YOUR TASK: Line count for "fold": state how many lines of the data below include it, and output nothing more.

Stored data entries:
= Beginning of Section =

{"compound": "Ta2Ge", "space_group": "Pnma", "system": "Al dopant on a Ge site (Al_Ge), substitution level 1/8", "method": "r²SCAN+SOC", "density of states within about 0.4 eV of the Fermi level [states/eV per atom]": 0.299}
{"compound": "(101) BaMn2Bi2 surface", "space_group": "I4/mmm", "system": "8.6 Å thick film", "method": "PBEsol", "remark": "not the ground state", "mean distance to the nearest neighbour [Å]": 2.829, "distance between the film's outermost nuclei [Å]": 7.518, "shortest distance between two atoms [Å]": 2.647}
{"compound": "Cd5STe3Se", "space_group": "Pm", "method": "PBEsol", "volume [Å³ per atom]": 31}
{"compound": "Au14ZnIn", "space_group": "P4/mmm", "system": "Pd dopant on an Au site (Pd_Au) (site 2 of 5), substitution level 1/28", "method": "r2SCAN", "lattice constant a [Å]": 5.861, "lattice constant c [Å]": 8.116, "mean distance from the doped site to its 12 nearest neighbours [Å]": 2.910, "change in volume per atom [%]": -0.539}
{"compound": "In3S4", "space_group": "I41/amd", "system": "Sn dopant on an In site (Sn_In) (6-fold site), substitution level 1/12", "method": "MS1", "remark": "doubtful: it includes the strain energy of another functional's geometry", "substitution energy [eV]": 0.2}
{"compound": "NaIBr3", "space_group": "P-1", "system": "(100) surface, 11.1 Å film", "method": "HSE06", "ionization potential [eV]": 7.0}
{"compound": "LaVOSe2", "space_group": "C2/m", "method": "HISS", "largest spin moment on one atom [μB]": 1.960}
{"compound": "Ca2SnO4", "space_group": "Pbam", "system": "P dopant on an O site (P_O) (4-fold site), substitution level 1/16", "method": "MACE-MPA-0 (machine-learned potential)", "substitution energy [eV]": 5.7}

Ga6PAs5 (P31m), neutral As vacancy (site 1 of 2), 36-atom cell by r2SCAN → mean radial shift ⟨Δr⟩ of the defect's first neighbours (negative if inward) -0.167 angstrom, displacement d_max of the most displaced host atom 0.400 angstrom
NiAl₂, (100) slab, slab thickness ca. 13 Å, Miller indices {111} in the underlying cubic lattice, Si substitution at the outermost Al positions by PBEsol (remark: doubtful) → density of states within about 0.2 eV of the Fermi energy 0.427 states/eV per atom
triclinic ordered ZnS₀.₁Te₀.₉ (P1), neutral Te vacancy (V_{Te}) (site 6 of 9), 40 atoms per supercell, pure elements as reference by MACE-MPA-0 (machine-learned potential) → E_form 2.84 eV
Mg₂MnI₆, neutral I vacancy (V_{I}) in a sheet, 36-atom supercell by HSE06 → calculated width of the largest electronic gap close to EF 3.345 eV, total spin moment per cell 19 μB, largest on-site spin moment 4.688 μB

Calculated properties

* CuGaSe2, doped with 10^18 cm⁻³ Na, grown at 575 °C with anion share 0.9 and copper share 0.9: VASP (PBEsol) dopant chemical potential relative to saturation -0.122 eV
* Ba2Ca9Sb6 (No. 162): PBE magnetic moment per atom 0.00 μB/atom
* Ca-first Sc3Si5/Si interface with 1/3 In in plane 2 and a doping concentration of 3 × 10²⁰ cm⁻³: our DFT code (LDA) Schottky barrier height for electrons 0.426 eV, separation work 2.51 J m-2, Fermi level depth in the slab's bands 0.00 eV, log10 of ρc for the p-type contact -9.12 Ω cm²
* (Cd, Te) co-doped AlAs–20% InAs (10^19 cm⁻³ Cd, 10^18.7 cm⁻³ Te) grown at 900 °C and anion share 0.85: our DFT code (r²SCAN) (remark: in holes, at the solubility limit) log10 doping limit (cm⁻³) 19.31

{"formula": "Ga3Al5PAs7", "sg": "R3m, no. 160", "xc": "PET-OMat-S (machine-learned potential)", "volume [Å³ per atom]": 23.3}
{"formula": "Cr3Pt5", "sg": "P4/mmm, no. 123", "xc": "r2SCAN+rVV10", "volume [Å³ per atom]": 14.6}
{"formula": "Ca3YNP2", "sg": "Immm, no. 71", "case": "-1.5% strain applied along the [001] axis", "xc": "PET-OMat-S+D3(BJ) (machine-learned potential)", "volume [Å³ per atom]": 21.4}
{"formula": "CoPdPt6Ni6", "sg": "Cm, no. 8", "xc": "r2SCAN", "volume [Å³ per atom]": 13.3}
{"formula": "CsAuSe2", "sg": "P4/mbm, no. 127", "case": "0.5 GPa", "xc": "r2SCAN", "volume [Å³ per atom]": 32.2}
{"formula": "TiPt4S4Se6", "sg": "P3m1, no. 156", "xc": "rev-vdW-DF2", "volume [Å³ per atom]": 20.1}
{"formula": "CS2", "sg": "P42/mnm", "xc": "HSE06+D3", "volume [Å³ per atom]": 31.0}
{"formula": "In3AuAl3Ge2", "sg": "P-62m, no. 189", "case": "-2.4% (10-10) biaxial strain", "xc": "r2SCAN", "volume [Å³ per atom]": 19.7}
{"formula": "gamma-SeO2", "case": "-1% (001) biaxial strain", "xc": "rev-vdW-DF2", "volume [Å³ per atom]": 14.2, "experiment": "unstrained SeO2 (P42/mbc): volume 14.58 Å³/atom (139 K, diffraction)"}
{"formula": "TiIr", "sg": "Pmma, no. 51", "xc": "PBEsol", "volume [Å³ per atom]": 14.6, "experiment": "TiIr (P4/mmm): volume 15.21 Å³/atom (diffraction)"}
{"formula": "V2MoO6", "sg": "P-31m, no. 162", "xc": "PBEsol+U", "volume [Å³ per atom]": 10.1}
{"formula": "Cu6MgGe", "sg": "Cmmm, no. 65", "case": "atomic ordering with Cmmm symmetry", "xc": "r2SCAN", "volume [Å³ per atom]": 12.6}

Computed values

Q: What does PBE0-D3(BJ)/SMD//B3LYP-D4 with no outer waters give for the aqueous conversion of [WO2(C2H4NO2)(OH)(H2O)] (distorted octahedral, singlet, ligand bound by 1 amine N and 1 carboxyl O) to [WO2(C2H5NO2)(OH)2(H2O)] (octahedral, singlet, ligand bound by 1 carboxyl O, protonated at amine N) (balanced by liquid water; ligand, in any protonation state: glycinate) (remark: not checked against measurements)?
A: The standard free energy change ΔG° at 25 °C is 2.3 kJ mol⁻¹.

Task: estimate the ωB97M-V/SMD//B3LYP-D4 with no outer waters result for the aqueous conversion of [In(C5H7O2)(OH)(H2O)3]⁺ (octahedral, singlet, ligand bound by 2 carbonyl O) to [In(C5H7O2)(OH)(H2O)2]⁺ (trigonal bipyramidal, singlet, ligand bound by 2 carbonyl O) (balanced by liquid water; ligand, in any protonation state: acetylacetonate) (remark: not checked against measurements).
Answer: standard free energy change ΔG° at 25 °C 17.5 kJ mol⁻¹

Simulation summary

| Compound | Space group | Functional | Result |
|---|---|---|---|
| SrZr₃N₄ | R-3m | r²SCAN | B0 205 GPa |
| Ca₃CrN₄ | P-42₁c | G0W0@r2SCAN | lowest direct r2SCAN+G0W0 bandgap 2.35 eV; offset of the smallest direct gap above the band gap in G0W0 starting from r2SCAN 0.00 eV |
| MgPt₅P | P4/mmm | r²SCAN | magnetic moment 0.0 μB/atom |
| Ni3Sb | I4/mmm | r²SCAN | mass density 9.85 g/cm3; energy relative to competing phases 42 meV atom⁻¹; crystal binding energy relative to isolated atoms 4.21 eV atom⁻¹; DOS at EF 0.78 per eV per atom |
Formula  Symmetry  Case  Functional  Remark  Electron effective mass [m_e]
NaLiZnSe2  P3m1, #156  -  r²SCAN  -  0.17
C2HgN2Se2  P21/c, #14  uniaxial strain ∥ [010]: -2%  rVV10  -  0.96
Au3NbS3Se  R3m, #160  -  GGA-PBEsol  -  0.22
CuInSi2O6  R3  -  DFT-LDA  -  0.36
BaSrCuAsO  P-1  -  r2SCAN+D4  -  0.74
Si2C3  C2/m, #12  uniaxial strain ∥ [100]: +2%  PBEsol+D3(BJ)  -  0.55
SrCaPb  Pnma, #62  applied [010]–[001] shear of +2.4%  GGA-PBEsol  doubtful: the gap is so narrow that the bands may be inverted  0.15
ZnB2O4 (zinc metaborate)  I4/m, #87  -  PBEsol+D3(BJ)  -  0.62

Formula	Symmetry	System	Theory	Result	measured
Hf-V-W compound HfVW₂	Cmmm, #65	-	DFT (LDA)	density of states N(E) averaged over approximately E_F ± 0.2 eV 0.974 states/eV per atom; average electron speed at the Fermi level 4.222 10⁵ m/s	-
bcc molybdenum	-	+0.8% equibiaxial strain in (110)	DFT-PBEsol	density of states N(E) averaged over approximately E_F ± 0.2 eV 0.628 states/eV per atom; average electron speed at the Fermi level 7.864 10⁵ m/s; directionally averaged bare plasma frequency 8.719 eV; ρ_0λ averaged over transport directions 5.963 10⁻¹⁶ Ω m²; strain energy E_s 3.024 meV per atom; average of the two in-plane principal stresses (tension taken as positive) 3.729 GPa	Mo (Im-3m): product of resistivity and mean free path 6.2 10⁻¹⁶ Ω m² (film, 295 K, by Fuchs' model, Fuchs-Sondheimer fit of resistivity against thickness); unstrained Mo (Im-3m): plasma energy 7.46 eV (by Drude fit to optical constants)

Simulation summary

We ran r2SCAN on LiBiO$_{3}$ [R$\bar{3}$] and found that its bulk elastic modulus is 68 GPa.
We ran r2SCAN on Ti$_{3}$Nb$_{2}$Mn$_{5}$ [P$\bar{3}$m1] and found that its highest magnetic moment on any atom is 2.25 μB, its J$_{s}$ is 0.48 T and its modulus of the electron spin polarization P(E$_{F}$) is 17 %.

First-principles data

hexagonal W$_4$VC$_5$ [No. 187] by DFT-HSE06 (remark: doubtful: it includes the strain energy of another functional's geometry) -> formation energy -0.19 eV per atom
tetragonal BaZrN$_2$ [No. 129], at 4 GPa by BLYP -> lowest optical phonon at the zone centre (negative if imaginary) 77.45 cm⁻¹
AlBAs2 [P-4m2], -0.75% biaxial strain in the (001) plane by RS-DDH -> theoretical smallest direct gap 1.190 eV
hexagonal FrScS$_2$ [No. 194] by PET-MAD-S 1.6 (machine-learned potential) -> shear modulus (Hill average) 25.27 GPa, Young's modulus (Hill average) 65.45 GPa, elastic constant C11 90.25 GPa, elastic constant C12 37.54 GPa, elastic constant C13 25.98 GPa, elastic constant C33 121.1 GPa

{"compound": "Re4Tc", "space_group": "R-3m", "system": "wavelength: 633, thickness: 10", "method": "r2SCAN, from the optical spectrum", "plasma energy of the free electrons [eV]": 6.38}
{"compound": "RbHTe", "space_group": "R3m", "method": "DFT (PBEsol)", "magnetic moment [μB/atom]": 0.0}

According to r2SCAN+D4, Al2TeSe (P2_1/m, #11) has a formation enthalpy of -0.61 eV atom⁻¹.
According to r2SCAN+rVV10, LiCu3SiS4 (Pnma, #62) has a D_calc of 4.03 g/cm3 and an atomization energy per atom of 4.11 eV atom⁻¹.
According to our DFT code (PBEsol), HfO2: polar orthorhombic HfO2 with 1 O, 1 Si, 1 Y and 1 H added, and 2 Hf removed, in charge state −2, structure ce235e has an energy relative to the starting structure of -0.51 eV.
According to DFT (PBE), a (0001)-oriented surface of CsNi4S4 (R-3m, #166) (NM calculation) has a WF of 1.08 eV.
At the r2SCAN+rVV10 level, the (130) surface of BaGe2 (P6/mmm) shows a surface energy γ of 0.54 J/m2.
At the DFT code (LDA) level, Cd in Cu at 445 °C and −0.8 GPa (remark: positive pressure is hydrostatic tension) shows an activation energy for vacancy–solute exchange of 0.495 eV and a log10 solute diff. coeff. (cm2/s) of -16.12.
According to r2SCAN meta-GGA, TiSnO3 (R-3c, #167) has a D_calc of 5.97 g/cm3 and an atomization energy per atom of 5.65 eV atom⁻¹.
At the r2SCAN meta-GGA level, Si: silicon with 3 O and 1 H added, in charge state +1, structure d46019 shows an energy relative to the starting structure of -0.88 eV.
According to HSE06 hybrid DFT, scheelite zirconium orthogermanate has a computed band gap of 5.81 eV.
According to DFT (PBE), a (011)-oriented surface of CrIr (Pmma, #51) (NM calculation) has a surface energy γ of 2.78 J/m2.
According to VASP (PBEsol with hybrid band edges), GaSe doped with cadmium (10^17.3 cm⁻³) and tellurium (10^19.5 cm⁻³) at a growth temperature of 750 °C and an anion share of 0.85 has a log10 of the p-type carrier density in 1/cm³ of 16.15, a base-10 logarithm of the compensating charge per cubic centimeter of 16.85 and a supersaturation Δμ of -0.110 eV.
According to r2SCAN+rVV10, a (010)-oriented surface of ScGaS3 (Cmc2_1, #36) has an IE (semilocal DFT) of 6.77 eV and a depth of the conduction band minimum below the vacuum level in semilocal DFT of 4.81 eV.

DFT results

formula  case  method  remark  result
MeNHNH2 adsorbed on α-cristobalite SiO2(101) with 4.9 single silanols per nm²  coverage 0.61 per nm², intact  rev-vdW-DF2//r²SCAN+rVV10  the same calculation in r2SCAN+rVV10 missed its lab check  adsorption energy (negative if bound) -0.98 eV
CoCp(CO)2 adsorbed on Si(100)-(2×1), with one F on each dimer atom  molecular adsorption, coverage 0.85 nm⁻²  r²SCAN+rVV10  not checked against measurements; at best metastable, as a reacted form is lower in r2SCAN+rVV10  adsorption energy (negative if bound) -0.62 eV
SiMe3(OEt) adsorbed on amorphous HfO2 with 6.7 OH per nm²  coverage 0.84 per nm², intact  RPBE-D3//r²SCAN+rVV10  not checked against measurements; one small patch, and a learned potential made the glass  adsorption energy (negative if bound) -1.16 eV
InMe2Cl adsorbed on hydroxylated α-Al2O3(0001), with 15.3 bridging OH per nm²  coverage 0.73 per nm², intact  rev-vdW-DF2//r²SCAN+rVV10  not checked against measurements; counts from the monomer, though the vapour can be largely dimers  adsorption energy (negative if bound) -1.45 eV
HfI4 adsorbed on β-Si3N4(0001) carrying 6.0 F atoms and 6.0 NH groups per square nanometre  molecular adsorption, coverage 0.67 nm⁻²  RPBE-D3//r²SCAN+rVV10  not checked against measurements  adsorption energy (negative if bound) -0.55 eV
1,3-butadiene adsorbed on bare Cu(111)  molecular adsorption, coverage 1.14 nm⁻²  rev-vdW-DF2  the same calculation in r2SCAN+rVV10 missed its lab check  adsorption energy (negative if bound) -0.77 eV
CH3F* on the Si-terminated hexagonal MoSi2(10-11) surface  -  optB88-vdW//rev-vdW-DF2  the same calculation in rev-vdW-DF2 missed its lab check  adsorption energy E_ads (negative = bound) -0.28 eV; formation energy taking CH4(g), HF(g) and H2(g) as reference states 0.79 eV
trisilylamine adsorbed on Ru(0001), with a full layer of H in fcc hollows  molecular adsorption, coverage 0.99 nm⁻²  r²SCAN+rVV10  not checked against measurements  adsorption energy (negative if bound) -0.58 eV
CH2NH on the (111) surface of rhodium  -  optB88-vdW//rev-vdW-DF2  the same calculation in rev-vdW-DF2 missed its lab check  adsorption energy E_ads (negative = bound) -1.65 eV; formation energy taking CH4(g), NH3(g) and H2(g) as reference states 0.70 eV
{"compound": "Mg5TiPt6", "space_group": "Immm, #71", "method": "r2SCAN meta-GGA", "C44 [GPa]": 87.5, "C55 [GPa]": 89.6, "C66 [GPa]": 82.1}
{"compound": "MgTi3V5O16", "space_group": "P1, #1", "method": "r2SCAN+U", "C45 [GPa]": -0.8, "C46 [GPa]": 1.7, "C56 [GPa]": -0.9}
{"compound": "Sr4AgZn3", "space_group": "Pmm2, #25", "method": "r2SCAN meta-GGA", "C11 [GPa]": 35.3, "C12 [GPa]": 23.9, "C13 [GPa]": 21.6, "C22 [GPa]": 44.5, "C23 [GPa]": 22.2, "C33 [GPa]": 31.0}
{"compound": "Ca2InNbO6", "space_group": "P2_1/c, #14", "method": "r2SCAN meta-GGA", "C44 [GPa]": 92.2, "C55 [GPa]": 77.2, "C66 [GPa]": 82.4, "C15 [GPa]": 0.7, "C25 [GPa]": -5.7, "C35 [GPa]": 10.7}
{"compound": "Nb12VSn3", "space_group": "Pmmm, #47", "method": "r2SCAN meta-GGA", "C44 [GPa]": 54.0, "C55 [GPa]": 48.6, "C66 [GPa]": 58.1}
{"compound": "Sc2Ti4O9", "space_group": "Cc", "method": "r2SCAN+U", "C11 [GPa]": 313, "C12 [GPa]": 155, "C13 [GPa]": 143, "C22 [GPa]": 314, "C23 [GPa]": 137, "C33 [GPa]": 253}
{"compound": "C14H20N2O", "space_group": "P-1, #2", "method": "r2SCAN+rVV10", "C44 [GPa]": 7.2, "C55 [GPa]": 7.7, "C66 [GPa]": 7.5, "C14 [GPa]": 0.3, "C15 [GPa]": 1.2, "C16 [GPa]": -4.4}
{"compound": "AgGa(SeO4)2", "space_group": "C2/m, #12", "method": "r2SCAN meta-GGA", "C44 [GPa]": 27.6, "C55 [GPa]": 18.3, "C66 [GPa]": 37.4, "C15 [GPa]": 17.0, "C25 [GPa]": 13.7, "C35 [GPa]": 16.8}
{"compound": "Hf4AlC2Sb", "space_group": "P-6m2, #187", "method": "r2SCAN meta-GGA", "C11 [GPa]": 247, "C12 [GPa]": 95.6, "C13 [GPa]": 89.6, "C33 [GPa]": 274, "C44 [GPa]": 108}
{"compound": "Ca5Cu2In", "space_group": "I4/mcm, #140", "method": "r2SCAN meta-GGA", "C11 [GPa]": 48.9, "C12 [GPa]": 30.0, "C13 [GPa]": 23.2, "C33 [GPa]": 48.2, "C44 [GPa]": 18.1, "C66 [GPa]": 24.9}
{"compound": "imiterite (Ag2HgS2)", "method": "r2SCAN meta-GGA", "C11 [GPa]": 75.0, "C12 [GPa]": 58.8, "C13 [GPa]": 50.2, "C22 [GPa]": 94.7, "C23 [GPa]": 57.7, "C33 [GPa]": 75.0}
{"compound": "SrY2Mg9", "space_group": "R-3m, #166", "method": "r2SCAN meta-GGA", "C11 [GPa]": 72.7, "C12 [GPa]": 20.5, "C13 [GPa]": 19.6, "C33 [GPa]": 74.8, "C44 [GPa]": 24.8, "C14 [GPa]": 2.1}
{"compound": "Ca2La2MgTi3O12", "space_group": "P1, #1", "method": "r2SCAN meta-GGA", "C44 [GPa]": 108, "C55 [GPa]": 103, "C66 [GPa]": 78.6, "C14 [GPa]": -3.3, "C15 [GPa]": 0.0, "C16 [GPa]": -7.8}
{"compound": "Fe5Co4Ge", "space_group": "C2/m, #12", "method": "r2SCAN meta-GGA", "C11 [GPa]": 317, "C12 [GPa]": 133, "C13 [GPa]": 114, "C22 [GPa]": 364, "C23 [GPa]": 71.6, "C33 [GPa]": 350}
{"compound": "YMg2Ru", "space_group": "Cmcm, #63", "method": "r2SCAN meta-GGA", "C11 [GPa]": 94.6, "C12 [GPa]": 58.2, "C13 [GPa]": 63.0, "C22 [GPa]": 107, "C23 [GPa]": 44.7, "C33 [GPa]": 91.3}
{"compound": "Ba2YInTe5", "space_group": "Cmc2_1, #36", "method": "r2SCAN+rVV10", "C11 [GPa]": 69.9, "C12 [GPa]": 18.2, "C13 [GPa]": 26.9, "C22 [GPa]": 46.3, "C23 [GPa]": 22.3, "C33 [GPa]": 48.3}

= End of Section =

RESULT FOR THIS TASK: 2